I don’t want to dilute the energy. You can over talk these things and it can take away from the moment. That’s what you’re trying to capture life in a bottle.

Also for me, with this particular character it felt good to have secrets so it didn’t matter which ones they were – hers or mine – but just to have the sensation of having something from myself.

You need things to make you rooted and focused because there are booms and lights and noises and trucks reversing and the clocks ticking and the suns going down.

There’s so much going on all the time so something like that can be useful to have a secret. And find Shasta when you’re ready to drop back onto it.


That scene that everyone’s talking about, that one take scene, how did you shoot it?

That scene is in the novel. It’s incredible to have that resource and you want to use it as much as you can.
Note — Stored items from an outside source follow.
Crystal  Symmetry  Case  expt.  Functional  Remark  Conduction-band effective mass [m0]
tetragonal Rb₂GeBr₂I₂  I4/mmm, #139  under biaxial strain of +2% in the (001) plane  -  PBEsol  -  0.19
Zn2SnSiP4  I-4  -  -  PBEsol  -  0.39
Ba5As2OSe  P4/mmm  -  -  LDA  -  0.30
tetragonal Mg₂Hg₃Te₅  I4̄m2, #119  -  -  PBEsol  doubtful: the gap is so narrow that the bands may be inverted  0.03
monoclinic Cd₄ZnS₃Te₂  Cm, #8  -  -  PBEsol  -  0.08
cubic KSbN₂  Fd3̄m, #227  -  -  r2SCAN  -  0.15
PbCd4Se5  Imm2  -  -  PBEsol  -  0.61
tetragonal TiSnS₄  P4̄m2, #115  -  -  PBEsol  doubtful: the gap is so narrow that the bands may be inverted  0.40
tetragonal LiHg₂GaSe₄  I4̄, #82  -  -  WC  -  0.09
Pb3Y2MoO9  P-3m1  -  -  revTPSS  -  0.59
triclinic C₇H₁₁NO₅  P1̄, #2  -  -  rVV10  doubtful  7.53
rhombohedral Na₂InBiI₆  R3, #146  under biaxial strain of -0.5% in the (0001) plane  -  r2SCAN  doubtful  0.61
monoclinic LiCdInSe₃  Cm, #8  under biaxial strain of +1% in the (010) plane  -  PBEsol  -  0.14
triclinic C₁₄H₁₂N₂O₄  P1̄, #2  at a pressure of 6 GPa  -  rVV10  doubtful: two programs disagree under rVV10  3.47
Al8AsP3Sb4  C2  -  -  PBEsol  doubtful  0.32
Na2H4InO4Br  P4/nmm  on the lattice of Na2H4InO4Cl  -  SCAN  -  0.42
monoclinic CdBiI  P2₁/m, #11  -  -  rVV10  -  0.18
hexagonal LaHI₂  P6₃/mmc, #194  -  -  LDA  -  1.07
tetragonal Cs₂CuAuCl₂Br₄  I4/mmm, #139  -3% strain along [100], no Poisson relaxation  -  TASK  -  0.32
tetragonal Ca₂AgCuS₂F₂  P4̄m2, #115  in the unit cell of Sr₂AgCuS₂F₂  -  optB88-vdW  -  0.30
orthorhombic hafnium silicate  Cmmm, #65  +2.4% biaxial (010) strain at constant perpendicular cell length  -  r2SCAN  -  0.50
orthorhombic MgCrGaO₄  Imma, #74  -  -  r2SCAN  not the ground state; doubtful  0.56
monoclinic BeZn₃SSe₃  Cm, #8  -  -  r2SCAN  -  0.18
orthorhombic lead(II,IV) oxide  Pbam, #55  uniaxially strained by +0.5% along [100]  -  optB88-vdW  -  0.61
InGa3Se4Te2  Cm  -  -  r2SCAN  -  0.16
tetragonal BaSrYVO₆  I4̄, #82  -  -  HSE06  doubtful  1.01
rhombohedral Pb₂GeCl₆  R3̄m, #166  -  -  r2SCAN+rVV10  -  0.72
monoclinic C₁₆H₁₀ZnN₄S₄  C2, #5  -  -  HSE06+D3(BJ)  -  2.83
monoclinic Si₂C₃  C2/m, #12  -  -  PBEsol  -  0.58
SiO2  P6322  -2.4% uniaxial strain along [11-20]  SiO2 (amorphous): electron mass = 0.5 m_e (film, tunnelling effective mass, thermally grown thin oxide, Fowler-Nordheim tunnelling)  mBJ  -  0.64
Cs2NaGaBr6  Fm-3m  on the lattice of Cs2NaInBr6  -  HSE06  -  0.36
hexagonal aluminum monosulfide  P6₃/mmc, #194  -  -  rev-vdW-DF2  -  0.53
First-principles data

At the r²SCAN on HSE06 geometries level, Mg<sub>Si</sub> in beta-Si<sub>3</sub>N<sub>4</sub> (charge -1, spin 1/2, about Cs symmetry, nucleus: N with 2 Si at 1.74 Å and 1 Mg at 2.01 Å, with the most spin) shows a quadrupole coupling eQVzz/h of ¹⁴N of 4.48 MHz and a net spin on the atom (in its Voronoi cell) of 0.684 electrons.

Simulation summary

HSE06 (relaxed in HSE06) predicts that interstitial O in amorphous In-Ga-Zn oxide (In:Ga:Zn = 1:1:2) (remark: a learned potential made the glass; not checked against measurements, and a related check on crystals missed) has a standard deviation over sites of the effective correlation energy U of 0.31 eV. PBEsol ΔSCF on r2SCAN+rVV10 geometries gives a C atom (bonded to 2 C and N, and to Mo of the surface) of intact adsorbed aniline on bare (110)-oriented molybdenum surface (coverage 0.89 per nm²) (remark: not checked against measurements) a core-level C 1s binding-energy shift (relative to C bonded to N and 2 C in gaseous aniline, after adding the adsorbate-free surface's work function) of -0.73 eV.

That was where I started.

I read and reread and reread and this incredible monologue gave me a lot of think about. In terms of whatever Paul’s ideas or Joaquin’s ideas, we didn’t talk to each other about them at all.

Three horses in our separate gates and they open and we just did it.  We trusted each other enough.  You get to find out what the scene is while the cameras rolling.

I want to be not at all aware of what the cameras are doing. I often don’t know. Most actors don’t work this way, maybe I’m missing something but I don’t know if it’s a close up or two shot.

That just makes me hyper conscious of nose hairs and you don’t want to be picky when you’re in a scene.  And Paul’s too brilliant a director to tell his actors that a scene like that would be one take.

I would have been paranoid about how I was pulling it off. I would have messed it up.  But I wasn’t freaked out about the nudity.

I wasn’t like “S**t. Monday’s coming”. I felt a responsibility to get Shasta right in every scene. She wasn’t afraid and I wasn’t afraid.  It’s a luxury when you take on the energy of the character and don’t have to work, it’s like a vacation.